• **Exercises**
(a) According to the forum excerpt on servo motors, about how many minutes did it take to get the "stitchman" digital servo apart?
(b) List every web address that appears in the forum excerpt on servo motors, in order of appearance.

• **Selected extract**
-.-.-

Here's a manual: https://www.manualslib.com/manual/505004/Pfaff-145.html#manual Here's a guide to the numbers and letters: https://leatherworker.net/forum/topic/89283-an-introduction-to-the-pfaff-numbering-system/ Here is a good video by Uwe on timing in general: https://leatherworker.net/forum/topic/36127-pfaff-545-safety-clutch-and-timing/page/2/#findComment-442262

The visual of the dual belts running up the right side is picturesque! Congrats on getting it up and running 🌻

This is the stator and rotor from my "stitchman" digital servo. Only took about fifteen minutes to get it apart with a #2 philips on the screw gun, then a screwdriver and wrench to pry the plates off. Those permanent magnets are no joke!

Universal motors are all brushed. My universal motor came with extra brushes even. About half the digital servo motors I see advertise as being brushless---the others don't say. I took the motor apart today on my "stitchman" digital servo and verified that it has no brushes. If anybody has a digital servo with actual brushes inside, I'd be interested to hear.

I've started to distinguish between digital servo motors and universal motors with triac speed controllers. Unfortunately, both are marketed as "servo motors".

Everything I read about digital servos says they have high torque from a standstill. My digital servos with 200 rpm minimum speed start with lots of torque. It would be educational to have a digital servo that was fully programmable so we could try some experiments at very low speed. The control box on my "stitchman" digital servo has what looks like a 9-pin serial cable, but I have not checked to see if it's actually sending serial (UART) data across the line.

What are y'all using to limit torque to your machines? So far all I've got is a loose belt.

-.-.-

• **Given entries**

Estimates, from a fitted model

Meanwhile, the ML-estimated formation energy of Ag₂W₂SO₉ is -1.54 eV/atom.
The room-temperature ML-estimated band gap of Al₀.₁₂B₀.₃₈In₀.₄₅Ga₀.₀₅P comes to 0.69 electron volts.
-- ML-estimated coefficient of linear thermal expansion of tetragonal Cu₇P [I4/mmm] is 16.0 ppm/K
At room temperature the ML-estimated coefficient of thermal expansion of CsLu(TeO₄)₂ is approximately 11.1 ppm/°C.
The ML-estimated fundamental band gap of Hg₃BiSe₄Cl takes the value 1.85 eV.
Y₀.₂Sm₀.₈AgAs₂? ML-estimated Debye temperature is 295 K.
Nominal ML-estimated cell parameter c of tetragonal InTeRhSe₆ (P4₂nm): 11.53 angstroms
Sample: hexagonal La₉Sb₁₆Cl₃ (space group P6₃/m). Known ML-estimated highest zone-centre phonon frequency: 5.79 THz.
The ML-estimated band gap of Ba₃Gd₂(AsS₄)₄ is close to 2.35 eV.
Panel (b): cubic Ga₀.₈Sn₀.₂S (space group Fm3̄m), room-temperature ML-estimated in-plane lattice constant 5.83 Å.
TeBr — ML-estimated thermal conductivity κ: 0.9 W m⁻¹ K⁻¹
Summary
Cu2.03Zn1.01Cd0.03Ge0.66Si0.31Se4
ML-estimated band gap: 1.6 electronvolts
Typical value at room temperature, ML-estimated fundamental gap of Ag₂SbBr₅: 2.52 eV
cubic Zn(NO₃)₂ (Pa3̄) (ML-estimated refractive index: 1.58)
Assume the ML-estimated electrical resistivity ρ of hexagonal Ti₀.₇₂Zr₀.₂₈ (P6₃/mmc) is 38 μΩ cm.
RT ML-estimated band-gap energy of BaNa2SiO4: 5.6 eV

-.-.-

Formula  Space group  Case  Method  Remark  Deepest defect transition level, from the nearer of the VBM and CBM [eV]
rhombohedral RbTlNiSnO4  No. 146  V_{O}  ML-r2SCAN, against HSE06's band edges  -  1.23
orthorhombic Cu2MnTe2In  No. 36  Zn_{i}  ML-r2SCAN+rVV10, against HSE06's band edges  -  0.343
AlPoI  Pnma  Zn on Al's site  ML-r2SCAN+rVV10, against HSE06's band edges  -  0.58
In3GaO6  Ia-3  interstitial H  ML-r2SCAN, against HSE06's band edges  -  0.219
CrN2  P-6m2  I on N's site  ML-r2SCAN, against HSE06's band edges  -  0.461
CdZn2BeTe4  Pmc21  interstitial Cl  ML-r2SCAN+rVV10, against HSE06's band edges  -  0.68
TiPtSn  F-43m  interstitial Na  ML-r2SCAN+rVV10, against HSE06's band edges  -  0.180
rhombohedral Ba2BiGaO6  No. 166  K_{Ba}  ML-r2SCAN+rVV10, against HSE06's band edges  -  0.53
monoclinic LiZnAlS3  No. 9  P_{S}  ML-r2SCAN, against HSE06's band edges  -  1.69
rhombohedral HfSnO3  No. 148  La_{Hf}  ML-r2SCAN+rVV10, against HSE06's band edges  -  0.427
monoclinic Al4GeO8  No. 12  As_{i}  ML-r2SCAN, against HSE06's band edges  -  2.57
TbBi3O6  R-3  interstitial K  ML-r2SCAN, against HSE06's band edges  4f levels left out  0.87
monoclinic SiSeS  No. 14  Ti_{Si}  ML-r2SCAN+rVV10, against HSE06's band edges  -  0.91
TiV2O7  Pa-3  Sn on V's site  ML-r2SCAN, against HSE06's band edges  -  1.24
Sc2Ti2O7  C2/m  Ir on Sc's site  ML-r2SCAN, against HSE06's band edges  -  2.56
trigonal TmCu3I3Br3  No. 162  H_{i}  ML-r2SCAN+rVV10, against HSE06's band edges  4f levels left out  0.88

-.-.-

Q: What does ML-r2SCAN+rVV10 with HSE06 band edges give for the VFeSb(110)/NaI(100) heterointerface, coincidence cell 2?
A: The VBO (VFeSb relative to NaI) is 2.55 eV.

-.-.-

• **Solutions below**
(a) Only about fifteen minutes.

(b)
- https://www.manualslib.com/manual/505004/Pfaff-145.html#manual
- https://leatherworker.net/forum/topic/89283-an-introduction-to-the-pfaff-numbering-system/
- https://leatherworker.net/forum/topic/36127-pfaff-545-safety-clutch-and-timing/page/2/#findComment-442262